The idea of training using an adversarial approach, and generating region by region, instead of the whole image, goes towards building robustness on region segmentation. Results seems to demonstrate the effectiveness of this novel approach. The assumption of the paper, that training on partly reconstructed images should yield as good results than training on whole new images, seems intuitive. This is the first work that I aware of, tacking this approach.

Reviewer 3


		
Originality: The proposed framework for unsupervised object segmentation is novel and its the first work using generative models to demonstrate unsupervised segmentation on real world datasets. The design of the segmentation model and the learner is done by combining ideas from prior work. Quality: The paper is technically sound, and the experimental results show that proposed model performs well on three datasets showing the effectiveness of the approach. However, the evaluation is done in settings with a single fore-ground object, while the described model is for "n" different objects.

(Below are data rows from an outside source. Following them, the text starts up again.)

Crystal	Space group	Theory	Remark	Result
V3Ir on AlAs(001)	-	ML-r²SCAN	-	interfacial energy per unit area (γ_int) 1.46 J/m²
a-Al0.81Mg0.19O0.432N0.648	-	ML-r²SCAN with HSE06's shift	a learned potential made the glass; this method failed a lab check	predicted optical gap E_opt from Tauc extrapolation 3.84 eV
LaCrO4	P21/c	ML-r²SCAN+U	-	modulus of elasticity in shear 42.9 GPa
amorphous Si0.6C0.4O2/1L-WS2 insulator-semiconductor interface	-	ML-r²SCAN with hybrid band edges	a learned potential made the glass; this method failed a lab check	conduction-band offset ΔEc (Si0.6C0.4O2 relative to WS2) 2.87 eV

Neural-network predictions for possibly hypothetical materials (not first-principles results)

crystal & space group & case & method & result \\
\hline
MnNb3Co3Cu3Si3 & P-62m & - & ML-DFT-r2SCAN & absorptive part of the interband relative permittivity at 0.5 eV 48 \\
Co5Bi2Te3O15 & P1, #1 & for T = 300 K & ML-r2SCAN+U & median mean free path Λ of thermal energy carriers 27.8 nm \\
Ho2Pd2Pb & Cmmm & - & ML-DFT-r2SCAN & plasmonic quality factor −ε1/ε2 at 633 nm 0.09 \\
Sc3CoIr4 & P4/mmm, #123 & - & ML-DFT-r2SCAN & spin polarization P of the electric current 21 % \\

{"compound": "VGaO4", "space_group": "I-4", "method": "ML-r2SCAN", "hole mass (in the ab plane) [m_e]": 7.0}
{"compound": "cesium dodecachlorododecaborate", "space_group": "R-3, rhombohedral", "method": "ML-r2SCAN", "hole mass (in the ab plane) [m_e]": 16.8}
{"compound": "Pt2Pb14Ga3O8F15", "space_group": "R-3, rhombohedral", "method": "ML-r2SCAN", "hole mass (in the ab plane) [m_e]": 8.0}
{"compound": "Mg3Si2O5(OH)4", "space_group": "P63cm, hexagonal", "method": "ML-r2SCAN+rVV10", "hole mass (in the ab plane) [m_e]": 2.89}
{"compound": "Li3LaAs2", "space_group": "P-3m1", "method": "ML-r2SCAN", "hole mass (in the ab plane) [m_e]": 0.97}
{"compound": "BaPt(VO4)2", "space_group": "P-3, trigonal", "method": "ML-r2SCAN", "hole mass (in the ab plane) [m_e]": 3.8}
{"compound": "In2VI6", "space_group": "R3", "method": "ML-r2SCAN+U+rVV10", "hole mass (in the ab plane) [m_e]": 4.5}
{"compound": "K2RbCa2Cl7", "space_group": "I4/mmm, tetragonal", "method": "ML-r2SCAN+rVV10", "hole mass (in the ab plane) [m_e]": 5.0}
{"compound": "KMnSeF", "space_group": "P63mc, hexagonal", "method": "ML-r2SCAN", "hole mass (in the ab plane) [m_e]": 1.87}
{"compound": "Rb2KPu3O12", "space_group": "R-3m, rhombohedral", "method": "ML-r2SCAN", "hole mass (in the ab plane) [m_e]": 4.8}
{"compound": "Na3LiEuHo3Cu8F32", "space_group": "I422", "method": "ML-r2SCAN", "hole mass (in the ab plane) [m_e]": 33}
{"compound": "GaTaOsO6", "space_group": "P42nm, tetragonal", "method": "ML-r2SCAN+U", "hole mass (in the ab plane) [m_e]": 4.3}
{"compound": "NaCaScBr6", "space_group": "P-31c, trigonal", "method": "ML-r2SCAN+rVV10", "hole mass (in the ab plane) [m_e]": 5.4}
{"compound": "Ra4AgBr10", "space_group": "R-3m, rhombohedral", "method": "ML-r2SCAN", "hole mass (in the ab plane) [m_e]": 3.12}
{"compound": "SrCa6O(AsO4)4", "space_group": "R-3m, rhombohedral", "method": "ML-r2SCAN", "hole mass (in the ab plane) [m_e]": 11.8}
{"compound": "Sr3Cu2O4F2", "space_group": "I4/mmm", "method": "ML-r2SCAN", "hole mass (in the ab plane) [m_e]": 0.299}
{"compound": "AcHI2", "space_group": "R3m, rhombohedral", "method": "ML-r2SCAN+rVV10", "hole mass (in the ab plane) [m_e]": 1.90}
{"compound": "Sr4Cu2WMoO12", "space_group": "P4/m, tetragonal", "method": "ML-r2SCAN", "hole mass (in the ab plane) [m_e]": 2.28}
{"compound": "Ra2NCl", "space_group": "R-3m, rhombohedral", "method": "ML-r2SCAN+rVV10", "hole mass (in the ab plane) [m_e]": 1.93}
{"compound": "yttrium oxyfluoride", "space_group": "P4/nmm, tetragonal", "method": "ML-r2SCAN", "hole mass (in the ab plane) [m_e]": 1.55}
{"compound": "Zn3UN4", "space_group": "I4/mmm, tetragonal", "method": "ML-r2SCAN", "hole mass (in the ab plane) [m_e]": 0.73}
{"compound": "Lu4V3AsO16", "space_group": "P3121", "method": "ML-r2SCAN", "hole mass (in the ab plane) [m_e]": 7.1}
{"compound": "BaMnF6", "space_group": "R-3, rhombohedral", "method": "ML-r2SCAN+U", "hole mass (in the ab plane) [m_e]": 6.8}
{"compound": "K3PaSn2O6", "space_group": "P-3m1, trigonal", "method": "ML-r2SCAN", "hole mass (in the ab plane) [m_e]": 1.21}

According to ML-r²SCAN, Cs6F35INbTa5 in P1 has an electronic permittivity by r2SCAN of 2.2. At the ML-HSE level, Ba8O14PtSi2 in C2 shows an electronic permittivity of 3.5. According to ML-HSE, O5WZr in C2/c has an electronic permittivity of 3.6. At the ML-r²SCAN level, Mg2N3Sb in Cc shows an electronic permittivity by r2SCAN of 5.2. According to ML-HSE, SrCl2 in C2/m has an electronic permittivity of 2.6. At the ML-HSE level, Br6GeRb2 in Fm-3m shows an electronic permittivity of 3.4. At the ML-HSE level, Ba4O10Th3 in I4/mmm shows an electronic permittivity of 3.7. At the ML-r²SCAN level, Y24Al7WO48 in P1 shows an electronic permittivity of 3.8. At the ML-r²SCAN level, AsCuKO4 in I-4 shows an electronic permittivity by r2SCAN of 3.2. According to ML-HSE, BaCaSi in Pnma has an electronic permittivity of 13. At the ML-HSE level, BaBr2F2Mn in P4_2/m shows an electronic permittivity of 3.0. At the ML-HSE level, Se3Sr in P-42_1m shows an electronic permittivity of 7.3. At the ML-HSE level, Na3CrBr6 in P-31c shows an electronic permittivity of 3.1. According to ML-HSE06, on the structure from r2SCAN, AlInNP in Pm-3n has an electronic permittivity in HSE06 of 6.6. According to ML-HSE, Li3Mo2O18Pr3Ti3 in Pm has an electronic permittivity of 4.5. At the ML-r²SCAN level, LaS4Sb in I4_1/acd shows an electronic permittivity of 6.2. At the ML-r²SCAN level, BCd2InO5 in Pbam shows an electronic permittivity by r2SCAN of 4.0. According to ML-r2SCAN and r2SCAN+rVV10, PrNdCl3F3 in Pnc2 has an electronic permittivity of 3.3. According to ML-r²SCAN, Al3LaSe7Sr in Cmm2 has an electronic permittivity of 5.6. At the ML-r2SCAN and r2SCAN+rVV10 level, Ca(PF6)2 in P-4m2 shows an electronic permittivity of 1.9. At the ML-r2SCANh level, ordered AgCd0.5Zn0.5F4 in P-4m2 shows an electronic permittivity of 2.9. At the ML-r2SCAN+U and HSE06 level, O24Sc7V9 in P1 shows an electronic permittivity of 4.6. At the ML-HSE level, Rb3VO(CO3)(O2)2 in C2/m shows an electronic permittivity of 2.5. According to ML-HSE, SrCo2Ta2O8 in I41cd has an electronic permittivity of 4.2. According to ML-r²SCAN, MgMo6O12 in R-3 has an electronic permittivity by r2SCAN of 7.1. According to ML-HSE, NbSi3B2O11 in P3 has an electronic permittivity of 2.7. According to ML-r²SCAN, KOTl in C2/m has an electronic permittivity by r2SCAN of 4.7. At the ML-HSE level, silver titanate in P6_3/mcm shows an electronic permittivity of 5.9. According to ML-r²SCAN, Al2Ca5Hf3O14 in C2/c has an electronic permittivity of 3.7. At the ML-r²SCAN level, AlCaO6SrTa in P2_13 shows an electronic permittivity of 3.9. At the ML-r2SCAN and r2SCAN+rVV10 level, ordered Mg0.25Hg0.75Te in Pmn2_1 shows an electronic permittivity of 10. At the ML-HSEsol level, HgNa2S4Sn in I-4 shows an electronic permittivity of 4.5.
ordered Sb2Te0.75Se2S0.25 in R-3c
functional: ML-r2SCAN+rVV10
effective mass (holes): 0.33 mₑ

Sr2SiTe2Se2 in P21/m
functional: ML-r2SCAN+rVV10
effective mass (holes): 0.51 mₑ

Na2Li6Mg4SiSn3 in P21
functional: ML-r²SCAN
effective mass (holes): 0.34 mₑ

BaRa8Bi6 in R-3
functional: ML-r2SCAN+rVV10
effective mass (holes): 0.82 mₑ

samarium vanadate (SmVO4) in P21/c
functional: ML-r²SCAN
effective mass (holes): 4.7 mₑ

MgNb8O14 in Pbam
functional: ML-r²SCAN
effective mass (holes): 4.3 mₑ

RbInW2O8 in P-3m1
functional: ML-r²SCAN
effective mass (holes): 4.4 mₑ

Rb2LiRhCl6 in P-3m1
functional: ML-r2SCAN+rVV10
effective mass (holes): 4.3 mₑ

EuMn2O5 in Pbam
functional: ML-r2SCAN+U
effective mass (holes): 8.0 mₑ

C3H5N5 in P21/c
functional: ML-r2SCAN+rVV10
effective mass (holes): 7.5 mₑ

CaLaMoHfO6 in Pc
functional: ML-r2SCAN+U
effective mass (holes): 6.6 mₑ

SrCd4O5 in I4/m
functional: ML-r²SCAN
effective mass (holes): 1.34 mₑ

BaMnGeS4 in P21/m
functional: ML-r2SCAN+rVV10
effective mass (holes): 1.99 mₑ

Mn2HfSiO6 in R3, carriers: holes
functional: ML-HSE06 with spin-orbit coupling where it matters, averaged at 300 K
avg. m_h* at the HSE06 level: 4.6 mₑ

C16H12F2BiN4O2 in P-1
functional: ML-r2SCAN+rVV10
effective mass (holes): 7.2 mₑ

Ba4OF6 in P-42m
functional: ML-r²SCAN
effective mass (holes): 15.9 mₑ

InSb3O6 in R-3
functional: ML-r2SCAN+rVV10
effective mass (holes): 2.25 mₑ

Na2MnPdF6 in P21/c
functional: ML-r²SCAN
effective mass (holes): 3.00 mₑ

MoOF in P3m1
functional: ML-r2SCAN+U
effective mass (holes): 6.3 mₑ

C14H15NO2 in P-1
functional: ML-r2SCAN+rVV10
effective mass (holes): 9.0 mₑ

Ba4Cr2US9 in P321
functional: ML-r2SCAN+rVV10
effective mass (holes): 8.8 mₑ

KPt2N3 in R-3m
functional: ML-r²SCAN
effective mass (holes): 1.08 mₑ

Lu(NO3)(OH)2 in P-1
functional: ML-r2SCAN+rVV10
effective mass (holes): 9.2 mₑ

LaIn3S4 in Cc
functional: ML-r2SCAN+rVV10
effective mass (holes): 0.91 mₑ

{"formula": "trigonal HfMg4Mo7N12", "sg": "P-31m", "case": "neutral N vacancy (V_N), N-rich limit", "xc": "ML-DFT (r2SCAN)", "ΔEf [eV]": 2.3}
{"formula": "CaVO3", "sg": "Pnma", "case": "neutral O vacancy, O-rich", "xc": "ML-DFT (r2SCAN)", "ΔEf [eV]": 4.1}
{"formula": "AcZr2S4", "sg": "R-3m", "case": "neutral S vacancy, S-rich", "xc": "ML-DFT (r2SCAN)", "ΔEf [eV]": 4.2}
{"formula": "rhombohedral Al7Ca2Fe7Ga2La14O48", "sg": "R3", "case": "neutral O vacancy (V_O), O-rich limit", "xc": "ML-DFT (r2SCAN)", "ΔEf [eV]": 1.4}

Learned estimates of DFT results for known or invented materials

crystal, space group, case, functional, remark, result
TbLuFePt2, P21/m, -, ML-r2SCAN meta-GGA, -, formation energy -0.96 eV/atom
Cs4Th2(Ge2Se6)3, P-1, F on the Se site, ML-HSE06 hybrid DFT, further charges may be stable, transition level above valence band (0/-1) 1.33 eV
MgIn2GeN4, Pc, (102) slab, ML-r2SCAN meta-GGA, -, ionization energy 4.92 eV
Rb4Ni6SnB2O20, P21/m, -, ML-r²SCAN0, without LO-TO splitting, highest zone-center phonon frequency 1237 cm-1
lepidocrocite-type VO(OH), Cmc21, -, ML-r2SCAN meta-GGA, -, static dielectric constant 11.1
TiNb5Co6, Immm, -, ML-r2SCAN meta-GGA, -, formation energy -0.16 eV/atom
GeNiGa3, Cmcm, (001) slab, "ML-BEEF-vdW, on RPBE's structures", -, adsorption energy of S by BEEF-vdW -0.76 eV
GeSi2Te4S2, I-42d, -, ML-r2SCAN meta-GGA, -, mean electron effective mass 0.60 m_e
BeFe3PtW, P-6m2, -, "ML-r²SCAN, quasi-harmonic to first order", -, mean linear thermal expansion at 300 K by r2SCAN 9.0 10⁻⁶/K
AcGaF7, P21, -, ML-r2SCAN meta-GGA, -, formation energy -3.30 eV/atom
MoCoGe, Pnma, (112) slab, an ML model of the study of adsorption in HSE06+D4 (starting from r²SCAN's structures), -, adsorption energy of F by HSE06+D4 -1.23 eV
Ti(0001) on top of InBO3(10-11), -, -, ML-r²SCAN+rVV10 with HSE06 band edges, this method failed a lab check, electron barrier 0.50 eV
amorphous Si84Hf16 oxide, -, -, ML-r²SCAN with HSE06's shift, a learned potential made the glass; this method failed a lab check, estimated Tauc gap 6.51 eV
Sr3PdIn3Ge2, P-62m, -, ML-r2SCAN meta-GGA, -, estimated band gap 0.00 eV
Li24TiMn3O18, P21/c, -, ML-r²SCAN+U, without LO-TO splitting, highest zone-center phonon frequency 751 cm-1
CaAg2SiSe4, I222, "Sr on the Ag site, in the growth that favours it most", ML-r²SCAN+rVV10 with HSE06 band edges, further charges may be stable, formation energy with Fermi level in mid gap 1.39 eV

Values estimated by a neural network for known or invented materials:

[ML-r2SCAN] SrAu2F8 [I-4]: electronic permittivity = 2.50
[ML-HSE06] monoclinic BiCaNa3O5 [C2/m]: electronic permittivity = 3.33
[ML-HSE06] monoclinic H16C10S5N2O5 [P2_1]: electronic permittivity = 2.81
[ML-HSE06] Y(SeO3)Cl [Pnma]: electronic permittivity = 2.99
[ML-r2SCAN] monoclinic InIr2NaSe5 [P2_1/c]: electronic permittivity = 11.4
[ML-r2SCAN] HgZn7In16O32 [P-43m]: electronic permittivity = 4.37
[ML-HSE06] rhombohedral KRhS2 [R-3m]: electronic permittivity = 7.50
[ML-r2SCAN] tetragonal Bi3Gd2S9Sm [P4_2/mcm]: electronic permittivity by r2SCAN = 9.9
[ML-r2SCAN] SrZn2P2 [P-3m1]: electronic permittivity = 9.6
[ML-r2SCAN] RbCeAgSe3 [Cmcm]: electronic permittivity by r2SCAN = 7.15
[ML-r2SCAN] BaCu2SnSe4 [Ama2]: electronic permittivity by r2SCAN = 8.5
[ML-r2SCAN] monoclinic HgMg2Se3 [P2_1]: electronic permittivity by r2SCAN = 5.53
[ML-r2SCAN] monoclinic N6Sc2Zr3 [C2/m]: electronic permittivity by r2SCAN = 9.6
[ML-r2SCAN] hexagonal CaNaP [P-62m]: electronic permittivity by r2SCAN = 6.81
[ML-r2SCAN] monoclinic LaO4Y [P2/c]: electronic permittivity by r2SCAN = 4.15
[ML-PBE0] triclinic niobium oxyphosphate [P-1]: electronic permittivity = 3.45
[ML-r2SCAN] tetragonal BeCl4Li2 [P-42c]: electronic permittivity by r2SCAN = 2.52
[ML-r2SCAN] orthorhombic strontium gallate [Imm2]: electronic permittivity = 3.21
[ML-HSE06] tetragonal CuO4Sc2 [I4_1/amd]: electronic permittivity = 4.36
[ML-r2SCAN] monoclinic BeCs3GeSe6Tl3 [P2_1/c]: electronic permittivity by r2SCAN = 5.41
[ML-r2SCAN] trigonal F6GaNaZn [P-31c]: electronic permittivity = 2.05
[ML-HSE06, on the structure from r2SCAN+U] monoclinic Bi2GaGdO6 [Pc]: electronic permittivity = 5.12
[ML-r2SCAN] monoclinic As2Os3S4 [P2_1]: electronic permittivity by r2SCAN = 15.5
[ML-HSE06, on the structure from r2SCAN+U] monoclinic BiO6Sc3 [P2_1/m]: electronic permittivity = 4.93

Cs₂TiI₂Br₄ (I4/mmm, no. 139) by ML-r2SCAN+rVV10 => estimated bandgap energy 1.39 eV
Y₆MgNi₂ (Immm, no. 71) by ML-r²SCAN => ρ(300 K) 231 micro-ohm cm
La₃Hf in contact with a-HfO₂ by ML-r²SCAN (remark: a learned potential made the glass) => unrelaxed interfacial separation energy per unit area 3.17 J/m2
Ba3Ga2O6 (R-3) by ML-HSE06 => estimated bandgap energy 4.58 eV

Estimates, from a fitted model

Columns: ML-estimated ΔH_f [eV/at.]; ML-estimated bulk modulus [GPa]
As₇Li₃Re₃Sb is -0.30, 90
Al₂Fe is -0.30, 130
Cl₆Li₂Ru is -1.33, 19
F₄GeK₂ is -2.70, 23
Ga₃Yb is -0.47, 70
Ce₀.₉₇Gd₀.₀₃Sn₃ is -0.61, 58
In₄Se₁₅Tl₆ is -0.39, 24
Ti₀.₈Nb₀.₂ is -0.02, 110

Crystal	Functional	Remark	Work of separation [J/m²]
ZrNI homobilayer	ML-r²SCAN+rVV10	this method failed a lab check	0.261
MgTe$_2$Se homobilayer	ML-r²SCAN+rVV10	this method failed a lab check	0.349
TiVS$_4$ homobilayer	ML-r²SCAN+rVV10	this method failed a lab check	0.344
HgZnAsBr homobilayer	ML-r²SCAN+rVV10	this method failed a lab check	0.343
ZrTiS$_4$ homobilayer	ML-r²SCAN+rVV10	this method failed a lab check	0.296
VPt$_2$Te$_3$ homobilayer	ML-r²SCAN+rVV10	this method failed a lab check	0.441
As$_4$Te$_3$Ge$_3$ homobilayer	ML-r²SCAN+rVV10	this method failed a lab check	0.339
CrO$_2$Br$_2$ homobilayer	ML-r²SCAN+rVV10	this method failed a lab check	0.210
# Output of a DFT surrogate for materials that may not exist

With ML-r²SCAN, we obtain for Cu2Ge2Au (P-3m1) an elastic constant (C44) of 17.3 GPa.
Calculations on Ho3Ga4Co6Sn2Pd3 (P21/m) with ML-r²SCAN yield an elastic constant (C44) of 55.3 GPa.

Estimates, from a fitted model

compound | ML-estimated energy of formation [eV/atom]
Mn3Nb2: -0.15
Tl3AgN6O11: -0.31
Na9Ta4Mo3Br3O19: -2.4
AsF3: -2.2
ScP2: -1.0
Tb2Ti12Co2O29: -3.2
HfMo3 [Pm-3m]: -0.12
Ce2Ta: 0.01
In3Ca2: -0.50
Co2Se [P-62m]: -0.17
BaN13: 0.27
K4Te2PI15: -0.65
AsCuS2: -0.27
Rb3SmCl6: -2.4
VCuAg3O5: -1.1
MoMg3O6: -2.7
CuI2: -0.23
SeF4: -1.7
CaSi7P10: -0.36
La5Sn3: -0.79
MnZnMoO6: -1.9
DyOF [R-3m]: -4.2
MnW7: 0.02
| Formula | Theory | Remark | Electron barrier [eV] |
|---|---|---|---|
| Pt$_{5}$Ga$_{3}$ in contact with β-Ga$_{2}$O$_{3}$ (010) | ML-r2SCAN with HSE06 band edges | this method failed a lab check | 0.8 |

Compound; Space group; Case; Functional; Remark; E(+1/0) - E_VBM [eV]
ordered Mg0.25Zn0.75O; Pmn2_1, No. 31; Al-on-Mg substitution; ML-r2SCAN with HSE06 band edges; further charges may be stable; 3.16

Neural-network predictions.

Compound; Symmetry; Functional; E_coh [eV/atom]
tetragonal La8 Sb1 Sn5; #82; ML-r2SCAN meta-GGA; 4.58
NdAl6P4; P6/mmm; ML-r2SCAN meta-GGA; 4.15
monoclinic C₁₂H₆O₂S₂; #14; ML-r2SCAN+rVV10; 5.42
CuSe; P42/m; ML-r2SCAN+rVV10; 3.57
LiTlMgF4; P21/m; ML-r2SCAN+rVV10; 4.41
cubic Mn6 N1 W6; #227; ML-r2SCAN meta-GGA; 5.60
monoclinic Cs2 F6 In1 K1; #14; ML-r2SCAN meta-GGA; 4.01
tetragonal La2 S4 Zn1; #141; ML-r2SCAN meta-GGA; 5.03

Clarity: The paper is well written and experimental details are clearly mentioned. Significance: The proposed unsupervised segmentation model is shown to be effective on simple single object images. This is a step-up from recent prior work~[14][18], which is largely demonstrated on synthetic datasets. Future work could build on these ideas to extend this to segment varying number of objects on real images. ------------------------------- Post-rebuttal --------------------------------------- I commend the authors for a well written rebuttal. The experiments with the combined LFW+Flowers dataset was interesting and illustrates that method works with more diverse real image datasets, which is a step beyond recent prior work. I increase my score to 7 and recommend accepting the paper.